Running this through the test suite of sgmllib.py yields this output:

c:\python23\lib> python sgmllib.py "c:\downloads\diveintopython\html\toc\index.html"
data: '\n\n'
start tag: <html lang="en" >
data: '\n   '
start tag: <head>
data: '\n      '
start tag: <meta http-equiv="Content-Type" content="text/html; charset=ISO-8859-1" >
data: '\n   \n      '
start tag: <title>
data: 'Dive Into Python'
end tag: </title>
data: '\n      '
start tag: <link rel="stylesheet" href="diveintopython.css" type="text/css" >
data: '\n      '

... rest of output omitted for brevity ...

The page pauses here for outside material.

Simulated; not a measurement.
{"formula": "K2Ce2HfS6", "space_group": "C2/m", "property": "effective masses", "method": {"name": "r²SCAN+rVV10 without spin–orbit coupling or phonons, as the bare bands' conductivity masses, averaged over each edge's carriers at 300 K", "program": "The DFT code and BoltzTraP2 26.3.1", "known_error": "We have no test on magnets or on bands as narrow as its holes', whose masses depend strongly on the functional, and whose real carriers often hop as small polarons."}, "notes": ["A carrier's mass is the harmonic mean over directions.", "The distance to the next band is the least at one k-point, among the states within 0.1 eV of the edge.", "A density-of-states mass is that of one band with both spins which would hold as many carriers.", "The moments are held in their order, which a real crystal may have lost at 300 K. Another order, even of nearly the same energy, can halve or double a heavy mass.", "Values are capped at 50 mₑ. A heavier mass is only rough, and the interpolation's noise can make it far too light.", "Coordinates of k are in the reciprocal axes of the conventional cell.", "The remaining notes are on the crystal's structure and ground state.", "r²SCAN leaves the 4f electron of trivalent Ce at the Fermi level, which can make an insulator a metal. A partly filled 4f shell has several states in r²SCAN, and a calculation can end in one that is up to 0.1 eV per atom above the lowest.", "Beside the open 4f shell of trivalent Ce, Eu or Yb, the gap in r²SCAN+rVV10 usually opens at the 4f levels, and was 4 to 8 times too narrow in our tests on five oxides.", "r²SCAN+rVV10 can choose the wrong magnetic order, or give one to a crystal that really has none."], "caution": "Some of these results are doubtful; see the notes after them.", "structure": {"cell": {"a": 7.059, "b": 12.006, "c": 7.714, "beta": 108.03}, "sites": [["K", "4g", 0, 0.1719, 0], ["Ce", "4h", 0, 0.3344, 0.5], ["Hf", "2c", 0, 0, 0.5], ["S", "4i", 0.2315, 0, 0.301], ["S", "8j", 0.2201, 0.1533, 0.6993]], "relaxed_in": "r²SCAN+rVV10", "starting_structure": "a calculated one from the Alexandria database"}, "values": {"electron_mass_mₑ": 1.3, "electron_masses_by_direction_mₑ": {"along b": 0.96, "at 9° from [101]": 1.2, "at 3° from [10−1]": 2.5}, "electron_density_of_states_mass_mₑ": 0.83, "effective_density_of_conduction_states_at_300_K_per_cm3": 1.9e+19, "conduction_bottom_at": "zone-boundary point k = (0, 1, 0)", "distance_to_the_next_conduction_band_of_its_spin_eV": 0.2, "distance_to_the_conduction_bottom_of_the_other_spin_eV": 0.13, "hole_mass_mₑ": 42, "hole_masses_by_direction_mₑ": {"along b": 25, "along a": 32, "normal to the ab plane": "over 50"}, "hole_density_of_states_mass_mₑ": 13, "effective_density_of_valence_states_at_300_K_per_cm3": 1.2e+21, "valence_top_at": "Γ", "distance_to_the_next_valence_band_of_its_spin_eV": 0.0, "distance_to_the_valence_top_of_the_other_spin_eV": 2.01}, "ground_state": {"method": "r²SCAN+rVV10", "program": "dft", "energy_above_hull_meV_per_atom": 38, "magnetic_order": "ferromagnetic", "kind_of_order_is_decided_in_this_method": false}, "notes_on_the_results": {"notes": ["Holes, whose edge lies at Γ: 25.1 mₑ along b, 31.8 along a and 1400 normal to the ab plane, with a harmonic mean of 41.7. Their density-of-states mass, that of one band with both spins which would hold as many carriers as all their valleys do, is 13.0 mₑ. At the edge's own wavevector, the next band of its spin lies 0.12 eV lower. Among the states within 0.1 eV of the edge, that vertical distance falls to zero. The other spin's edge lies about 2.01 eV lower.", "HSE06 puts the valence top at zone-boundary point k = (0, 1, 0), so the holes' masses may differ from these.", "The gap of these bands, 0.56 eV, is well under HSE06's, 2.35, so their edges may be other states than the real ones, or have other shapes.", "The conduction band may be cerium's 4f, which r²SCAN misplaces.", "The remaining notes are on the crystal's structure and ground state.", "The magnetic order is undecided, since the lowest states are too close to rank with confidence.", "The magnetic order is in doubt, since the runs that ranked the orders may have filled the orbitals differently.", "An earlier run with moments ended about 32 meV per atom below the ground state that is given, in a state of the electrons that the final runs didn't find again. So the crystal's energy is probably too high by about that, and the differences between its magnetic orders are in doubt."]}, "run_times": {"this_property": ["r²SCAN+rVV10 single point with band energies, 5 runs (11 atoms, 160 k-points, spin-polarised): from 3.8 min (bands at 134 k-points) to 8.2 min (bands at 248 k-points) on 16 vCPUs, summing to 30 min.", "BoltzTraP2, band interpolation and Boltzmann transport (11 atoms, 9 bands, 397 irreducible k-points): 8 s on 4 vCPUs (AMD EPYC).", "Together these used 7.9 vCPU-hours."]}}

Here's the roadmap for the rest of the chapter:

  • Subclass SGMLParser to create classes that extract interesting data out of HTML documents.
  • Subclass SGMLParser to create BaseHTMLProcessor, which overrides all 8 handler methods and uses them to reconstruct the original HTML from the pieces.
  • Subclass BaseHTMLProcessor to create Dialectizer, which adds some methods to process specific HTML tags specially, and overrides the handle_data method to provide a framework for processing the text blocks between the HTML tags.
  • Subclass Dialectizer to create classes that define text processing rules used by Dialectizer.handle_data.
  • Write a test suite that grabs a real web page from http://diveintopython.org/ and processes it.

Along the way, you'll also learn about locals, globals, and dictionary-based string formatting.